A Mary Moment Monday post
I sit in my kitchen, the chill of the morning offsetting the heat of the baby against me. A cup of coffee sits steaming on the table. As I pray in the silence, I look down and see his face.
He is truly a miracle: a child prayed for, a gift given, a blessing both unexpected and sorely needed. He amazes me, though I am not (nor will ever be) a Baby Person. In fact, he is at the exact age I like least, where I feel uncomfortable and inadequate and unable to do much beyond feed, change, soothe, repeat. Even so, I can’t help but feel my heart expand and my self change a bit with this newest child.
I feel so close to Mary this year. My baby is so new, so small (and yet so big so fast!), and so is hers. Thousands of years separate us, but they are as nothing on this day of the Christmas season.
I am this baby’s entire world, in one sense. Though he has many people who love him and cherish his existence, there’s a responsibility in this motherhood gig that I feel so intensely in these early months. He depends on me for nourishment and I am the one who often hands him off to others, expanding his world to include big sisters, Daddy, and other family members and friends.

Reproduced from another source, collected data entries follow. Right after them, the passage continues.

Relaxed structures from a DFT study of P on Sn's site in free-standing monolayer 1T-SnS2

They can include metastable forms and reference structures, such as a clean host or a free molecule. Learned potentials proposed many of the starting structures, and made any amorphous part.

A slab (PS72Sn35, charge -1), relaxed in HSE06:
108
Lattice="21.9573 0 0 -10.9787 19.0156 0 0 0 19" pbc="T T F"
S 9.122 1.048 7.923
S 12.835 1.048 7.923
S 7.281 4.204 7.936
S 10.979 4.217 7.904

Here, in the midst of the Christmas season, I find myself looking to Mary and nodding. She is, amazingly, a real woman to me in this instant. She surely sat in the early morning silence, holding an infant boy close to her chest, nursing and nuzzling Him. And she certainly looks at us, even now when we’re far past our baby years, with the same tender love, no matter how many times we’re up in the middle of the night, no matter how often we erupt into tantrums, no matter anything.

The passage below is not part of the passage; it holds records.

Relaxed structures: P21/m HfS3(001) on P21/m ZrS3(001)

1 cell of HfS3(001) on 1 of ZrS3(001), with [010] along [010]; the film is strained by +1.3% and +0.9% in the plane and −0.4% along its normal. The learned potential PET-MAD placed the film on the substrate, for up to three pairs of terminations. DFT then relaxed up to 6 Å on each side of the interface, with the rest of the substrate held and the rest of the film rigid, and the same atoms of each slab alone.

The interface (6 Hf, 36 S and 6 Zr atoms), relaxed in r2SCAN+rVV10:
48
Lattice="3.6367 0 0 0 5.1429 0 0 0 64" pbc="T T F"
S 0.903 1.978 6.805
S 0.91 5.057 6.798
Zr 2.726 0.947 8.374
S 2.728 3.519 9.287
S 0.908 0.942 10.238
Zr 0.909 3.515 11.15
S 2.728 2.474 12.71
S 2.728 4.537 12.729
S 0.909 1.086 15.749
S 0.909 3.149 15.769
Zr 2.728 2.108 17.329
S 2.728 4.681 18.226
S 0.909 2.108 19.199
Zr 0.909 4.681 20.096
S 2.728 0.56 21.676
S 2.728 3.64 21.656
S 0.909 2.251 24.696
S 0.909 4.315 24.715
Zr 2.728 3.274 26.275
S 2.73 0.703 27.171
S 0.91 3.272 28.145
Zr 0.912 0.701 29.041
S 2.731 1.721 30.625
S 2.732 4.794 30.594
S 0.932 3.345 33.63
S 0.93 0.282 33.66
Hf 2.75 4.371 35.187
S 2.75 1.801 36.083
S 0.932 4.371 37.029
Hf 0.932 1.8 37.927
S 2.755 0.766 39.47
S 2.745 2.843 39.463
S 0.928 1.454 42.533
S 0.935 4.521 42.524
Hf 2.75 0.415 44.069
S 2.75 2.987 44.967
S 0.932 0.418 45.91
Hf 0.932 2.989 46.808
S 2.745 4.032 48.344
S 2.755 1.955 48.351
S 0.935 0.568 51.405
S 0.928 2.644 51.414
Hf 2.75 1.604 52.95
S 2.749 4.176 53.84
S 0.93 1.607 54.782
Hf 0.93 4.179 55.674
S 2.744 0.075 57.21
S 2.753 3.142 57.219

The strained slab of P21/m HfS3(001) alone (6 Hf and 18 S atoms), relaxed in r2SCAN+rVV10:
24
Lattice="3.6367 0 0 0 5.1429 0 0 0 38.4" pbc="T T F"
S 0.935 0.265 7.41
S 0.937 3.326 7.407
Hf 2.755 4.366 8.95
S 2.756 1.794 9.849
S 0.936 4.365 10.793
Hf 0.937 1.793 11.69
S 2.761 0.759 13.233
S 2.75 2.836 13.226
S 0.934 1.447 16.297
S 0.941 4.514 16.288
Hf 2.756 0.408 17.833
S 2.756 2.98 18.73
S 0.938 0.411 19.674
Hf 0.937 2.983 20.571
S 2.761 1.949 22.114
S 2.75 4.026 22.107
S 0.941 0.561 25.169
S 0.934 2.637 25.178
Hf 2.756 1.598 26.714
S 2.755 4.169 27.603
S 0.936 1.6 28.546
Hf 0.936 4.172 29.438
S 2.75 0.068 30.973
S 2.759 3.135 30.982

She sees us, her children, and when we find ourselves most distraught, alone, or in need, she pulls us close. Perhaps, like Jesus, we can find ourselves comforted and rocked to sleep to the sound of her heartbeat.
In other places:
- The Merry Christmas episode of Catholic Moments is out (though I haven’t listened yet…it will be this week’s treat!). My Mary Moment is a departure from the rosary reflections I’ve been doing and a reflection for Christmas.
- My latest at CatholicMom.com, “My Favorite Christmas Memory“
I usually request guest posters from Twitter and Facebook, but thought I’d put a plug in here as well: if you’d like to be considered for a guest post before Lent, send me your ideas. I usually do guest posts on Tuesdays or Thursdays (though it varies), and I’m open to just about anything, though I am partial to personal reflections and essays. Contact me if you’re interested (my email’s in the sidebar, or you can use any of the social media avenues).
Sarah: You give me hope! I don’t consider myself much of a baby person either and sometimes wonder if I am crazy for wanting children. But I read your posts and I know that things will be different when they are my own. Thanks for much for your honesty and such a great blog!
What a cutie! I never considered myself a babyperson; but guess I am. I was shocked to learn yesterday that I have 21 days left at the most until I get to see her face. Prayers. Beautiful children. Blessings and Merry Christmas my friend.